AIM OF THE TASK:
Scan the records below for the line with "Task: estimate the DFT-PBEsol result for HgSnGePAs" and the line with "Q: What does DFT (r2SCAN) give for monoclinic Cd2Sn2SiO8". Repeat those two lines and every line between them exactly, and nothing else.

Stored items:
##############################

DFT results

According to r²SCAN+rVV10, I4_1/amd LuVO4(110) on a P2_1/m ZrS3(001) substrate has a work of separation W_sep of 0.25 J m-2, a minimum distance across the interface d_min of 2.89 Å and a potential step due to the interface dipole of 0.36 eV.

At the r²SCAN+rVV10 level, Fm-3m VN(100) on a Pnnm OsP2(101) substrate shows a minimum distance across the interface d_min of 2.43 Å and a potential step due to the interface dipole of -1.52 eV.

Calculated properties

We ran DFT-PBEsol on LuInTa2O8 in P2, No. 3 and found that its B0 is 162 GPa.

We ran SevenNet-l3i5 (machine-learned potential) on YLuSi2O7 in C2 and found that its B0 is 145 GPa.

We ran DFT-PBEsol on Ba2SrPt3Sb3 in R32, No. 155 and found that its B0 is 66 GPa.

When Ni3Al4 in C2/m, No. 12 is calculated with EAM (force field), the B0 is 135 GPa.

Simulation summary

According to HSE06 hybrid DFT, ReO3-type scandium(III) fluoride has a calculated band gap of 8.81 eV.

At the HSEsol level, CuHgMn₂O₆ (P1̄) shows a calculated band gap of 2.62 eV.

At the r2SCAN meta-GGA level, Ag₅Au₄Sn (P1̄) shows a calculated band gap of 0.00 eV.

According to HSE06 hybrid DFT, luzonite-type Ga₀.₇₅Al₀.₂₅As has a calculated band gap of 1.66 eV. Measurements on Ga0.75Al0.25As (alloy, F-43m) find a band gap of 1.81 eV (film, 300 K, direct, reflectivity).

At the HSE06 hybrid DFT level, Ba₅Nb₂O₁₁ (C2/c) shows a calculated band gap of 4.24 eV.

At the optB86b-vdW level, Sr2H2Te (I4/mmm) shows a calculated band gap of 1.70 eV.

At the DD-RSH-CAM with spin-orbit coupling level, InLuO₃ (R3̄) shows a calculated band gap of 5.63 eV.

According to r2SCAN0, Ca₃MgO₄ (Cmmm) has a calculated band gap of 6.73 eV.

According to DD-RSH-CAM with spin-orbit coupling, Mg4ZnO5 (I4/m) has a calculated band gap of 7.21 eV.

According to DD-r2SCANH with spin-orbit coupling, MgCdTe2 (R3m) has a calculated band gap of 2.37 eV.

According to HSE06 hybrid DFT, SrPo (Fm-3m) has a calculated band gap of 2.25 eV.

At the HSE06 hybrid DFT level, Pb2As3O6Br (P21/m) shows a calculated band gap of 4.30 eV.

According to HSE06 hybrid DFT, LaNaO₇Ta₂ (I4̄m2) has a calculated band gap of 3.85 eV.

At the HSE06 hybrid DFT level, O₃SnZr (R3̄) shows a calculated band gap of 3.17 eV.

At the HSE06 hybrid DFT level, Li2SrGeO4 (I-42m) shows a calculated band gap of 6.04 eV.

At the HSE06 hybrid DFT level, ordered Ga₀.₅Al₀.₅As₀.₅P₀.₅ (R3m) shows a calculated band gap of 2.07 eV.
Simulation summary

With rev-vdW-DF2, we obtain for Ni2PAsSe6 (Cm) (-2.4% biaxial strain in the (001) plane) a density of states within about 0.2 eV of the Fermi level of 0.699 states/eV per atom, an energy relative to the unstrained cell of 11.31 meV/atom and a mean in-plane stress, positive in tension of -3.707 GPa.

With PW91, we obtain for beta-RuTa a density of states within about 0.2 eV of the Fermi level of 1.566 states/eV per atom and a mean Fermi velocity of 3.333 10⁵ m/s.

Calculations on LaYTi2O6 (P4/mmm) with r2SCAN+rVV10 yield a density of states within about 0.2 eV of the Fermi level of 0.396 states/eV per atom.

Calculations on CdB4Ga (Pmmm) with r2SCAN+rVV10 yield a density of states within about 0.2 eV of the Fermi level of 0.233 states/eV per atom.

Computed values

With r²SCAN, we obtain for Al2AsSb [P3m1] (remark: doubtful: it includes the strain energy of another functional's geometry) a ΔEf of -0.41 eV atom⁻¹.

DFT results

| formula | space group | theory | result |
|---|---|---|---|
| Cs3Ir2O6 | R-3 | hybrid DFT (HSE06) | maximum absolute local magnetic moment on Ir (atomic-sphere integration) 0.79 μB; maximum absolute local magnetic moment on O (atomic-sphere integration) 0.21 μB |
| La3Ir5Al6 | Pmmn | DFT (r2SCAN) | nearest-neighbour bond length d(Ir–Al) 2.52 angstrom; nearest-neighbour bond length d(La–Ir) 3.05 angstrom |
| titanium pyrophosphate (TiP2O7) | C2/c | r²SCAN+SOC | SOC-induced valence-band spin splitting 0.00 meV; spin-splitting parameter α of the valence band 0.00 eV Å; spin-orbit-induced spin splitting in the conduction band 0.00 meV; CB spin-splitting coefficient α 0.00 eV Å |
| NaLi2TaO4 | I-42m | DFT (r2SCAN) | convex hull distance ΔE_hull 69 meV atom⁻¹; E_coh per atom 5.52 eV atom⁻¹; mass per unit volume 4.92 g cm⁻³; SOC-corrected formation energy -2.578 eV atom⁻¹ |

{"formula": "Si(100)-(2×1):H,OH (one of each per dimer, OH at the same end of every dimer in a row)", "case": "band of the Si-H stretch of SiH bonded to three Si (one mode per cell) at the reacting site before the step O-H* + HfCl4 → O-HfCl3* + HCl, 1.2 nm² cell", "xc": "PBEsol", "remark": "not checked against measurements; rough, from few k-points", "IR band intensity per simulation cell (sum over both field directions parallel to the surface) [km/mol]": 20}
{"formula": "α-cristobalite SiO2(101) with 4.9 single silanols per nm²", "case": "band of the bend of CH bonded to two C and Hf (the 5th highest in wavenumber of 5 such; 2 modes per cell) at the reacting site after the step O-H* + Hf(MeCp)2Me(OMe) → O-Hf(MeCp)2(OMe)* + CH4, 1.6 nm² cell", "xc": "rev-vdW-DF2", "remark": "not checked against measurements; the product may have lower forms", "absolute IR intensity A per cell (E-field perpendicular to the surface) [km/mol]": 4.7}
{"formula": "hydroxylated monoclinic HfO2(-111), with 2.3 terminal OH and 2.3 bridging OH per nm²", "case": "band of the scissor of CH2 bonded to C and S (one mode per cell) at the reacting site after the step OH* + EtSH → SEt* + H2O, 1.3 nm² cell", "xc": "r2SCAN+rVV10", "remark": "not checked against measurements; the product may have lower forms", "absolute IR intensity A per cell (E-field perpendicular to the surface) [km/mol]": 0.0}
{"formula": "Ge(100)-(2×1), with one H on each dimer atom", "case": "band of the bend of GeH bonded to three Ge (10 modes per cell) at the reacting site before the step Ge-H* + Hf(NEtMe)4 → Ge-Hf(NEtMe)3* + HNEtMe, 1.3 nm² cell", "xc": "PBEsol", "remark": "not checked against measurements; rough, from few k-points", "IR band intensity per simulation cell (sum over both field directions parallel to the surface) [km/mol]": 5500}
{"formula": "β-Si3N4(0001) covered with NH2 (6.0 nm⁻²) and NH (6.0 nm⁻²)", "case": "band of the symmetric N-H stretch of weakly hydrogen-bonded NH2 bonded to Si (2 modes per cell) at the reacting site before the step N-H* + SiMe3Cl → N-SiMe3* + HCl, 1.5 nm² cell", "xc": "PBEsol", "remark": "not checked against measurements", "absolute IR intensity A per cell (E-field perpendicular to the surface) [km/mol]": 3.8}
{"formula": "hydroxylated α-Al2O3(0001), with 15.3 bridging OH per nm²", "case": "band of the bend of OH bonded to two Al (the highest in wavenumber of 3 such; one mode per cell) at the reacting site after the step O-H* + Hf(OMe)4 → O-Hf(OMe)3* + MeOH, 1.4 nm² cell", "xc": "PBEsol", "remark": "not checked against measurements; the product may have lower forms; rough, from few k-points", "IR band intensity per simulation cell (sum over both field directions parallel to the surface) [km/mol]": 89}
{"formula": "NH2/H-terminated AlN(10-10) (one NH2 on each surface Al, one H on each surface N)", "case": "band of the antisymmetric N-H stretch of weakly hydrogen-bonded NH2 bonded to Al (6 modes per cell) at the reacting site before the step N-H* + MoO2Cl2 → N-MoO2Cl* + HCl, 0.9 nm² cell", "xc": "PBEsol", "remark": "not checked against measurements; rough, from few k-points", "IR band intensity per simulation cell (sum over both field directions parallel to the surface) [km/mol]": 140}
Task: estimate the DFT-PBEsol result for HgSnGePAs (Pm).
Answer: lowest Γ-point phonon frequency excluding acoustic modes (imaginary reported as negative) 32.47 1/cm

Q: What does hybrid DFT (HSE06) give for tetragonal NpRh2Ge2 (No. 139) (+1.5% biaxial strain in the (110) plane)?
A: The net spin moment is 0.85 Bohr magnetons per atom.

Q: What does hybrid DFT (HSE06) give for monoclinic Ag2HgSiS3Te (No. 8) (+2% biaxial strain in the (010) plane, other dimensions held)?
A: The mean nearest-neighbour (NN) spacing is 2.366 Å, the smallest first-neighbour distance of silicon is 2.139 Å and the longest Si bond length in the first coordination shell is 2.145 Å.

Task: estimate the DFT-PBEsol result for rhombohedral Fe2CoPd3Ni2 (No. 160).
Answer: DOS within ~0.2 eV of EF 1.005 states/eV per atom, spin polarization near EF -59.62 % and maximum local spin moment 2.826 μB

Q: What does DFT (r2SCAN) give for monoclinic Cd2Sn2SiO8 (No. 12) (at 5 GPa)?
A: The longest Sn bond length in the first coordination shell is 2.265 Å and the (V − V0)/V0 is -4.547 %.

Task: estimate the DFT (r2SCAN) result for layered perovskite strontium pyroniobate (No. 36) (-2% uniaxial strain along [100]).
Answer: lattice parameter a 3.885 Å, b 27.00 Å, unit cell dimension c 5.813 Å, ρ 5.153 g cm⁻³, mean nearest-neighbour (NN) spacing 2.005 Å and smallest first-neighbour distance of strontium 2.461 Å
In the lab, Sr2Nb2O7 (Cmc21) shows a = 3.933, b = 26.726, c = 5.683 Å (diffraction, on the paper's own axes). In the lab, unstrained Sr2Nb2O7 (Cmc21) shows a density of 5.206 g/cm³ (from XRD lattice parameters).

Q: What does PET-OMat-S (machine-learned potential) give for cubic iron chromium sulfide (FeCr2S4) (No. 227) (+0.5% uniaxial strain along [001])?
A: The ΔE vs. the undeformed cell is 0.108 meV per atom and the axial stress under uniaxial loading (tensile positive) is 0.403 GPa.

Q: What does DFT (r2SCAN) give for monoclinic K3Ba6SbAs2O3 (No. 12)?
A: The electron band mass is 0.22 mₑ.

Q: What does r²SCAN+rVV10 give for monoclinic ThZrTiO6 (No. 8) (+1.6% uniaxial strain along [100]) (remark: doubtful)?
A: The electron band mass is 3.86 mₑ.

Q: What does hybrid DFT (HSE06) give for trigonal Hf4WSe5Te5 (No. 156)?
A: The theoretical energy gap is 0.00 eV.

Q: What does WC give for orthorhombic Zr2TiCo2Si3 (No. 36) (+2% biaxial strain in the (001) plane, other dimensions held)?
A: The DOS within ~0.4 eV of EF is 0.811 states/eV per atom.

Task: estimate the DFT (r2SCAN) result for tetragonal LaRhTl4Si2 (No. 123).
Answer: ρ 9.644 g cm⁻³, mean nearest-neighbour (NN) spacing 2.756 Å, lattice parameter a 4.657 Å, unit cell dimension c 8.855 Å and average distance from the Tl site to its 9 nearest neighbors 3.086 Å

##############################

WRITTEN RESPONSE:
Task: estimate the DFT-PBEsol result for HgSnGePAs (Pm).
Answer: lowest Γ-point phonon frequency excluding acoustic modes (imaginary reported as negative) 32.47 1/cm

Q: What does hybrid DFT (HSE06) give for tetragonal NpRh2Ge2 (No. 139) (+1.5% biaxial strain in the (110) plane)?
A: The net spin moment is 0.85 Bohr magnetons per atom.

Q: What does hybrid DFT (HSE06) give for monoclinic Ag2HgSiS3Te (No. 8) (+2% biaxial strain in the (010) plane, other dimensions held)?
A: The mean nearest-neighbour (NN) spacing is 2.366 Å, the smallest first-neighbour distance of silicon is 2.139 Å and the longest Si bond length in the first coordination shell is 2.145 Å.

Task: estimate the DFT-PBEsol result for rhombohedral Fe2CoPd3Ni2 (No. 160).
Answer: DOS within ~0.2 eV of EF 1.005 states/eV per atom, spin polarization near EF -59.62 % and maximum local spin moment 2.826 μB

Q: What does DFT (r2SCAN) give for monoclinic Cd2Sn2SiO8 (No. 12) (at 5 GPa)?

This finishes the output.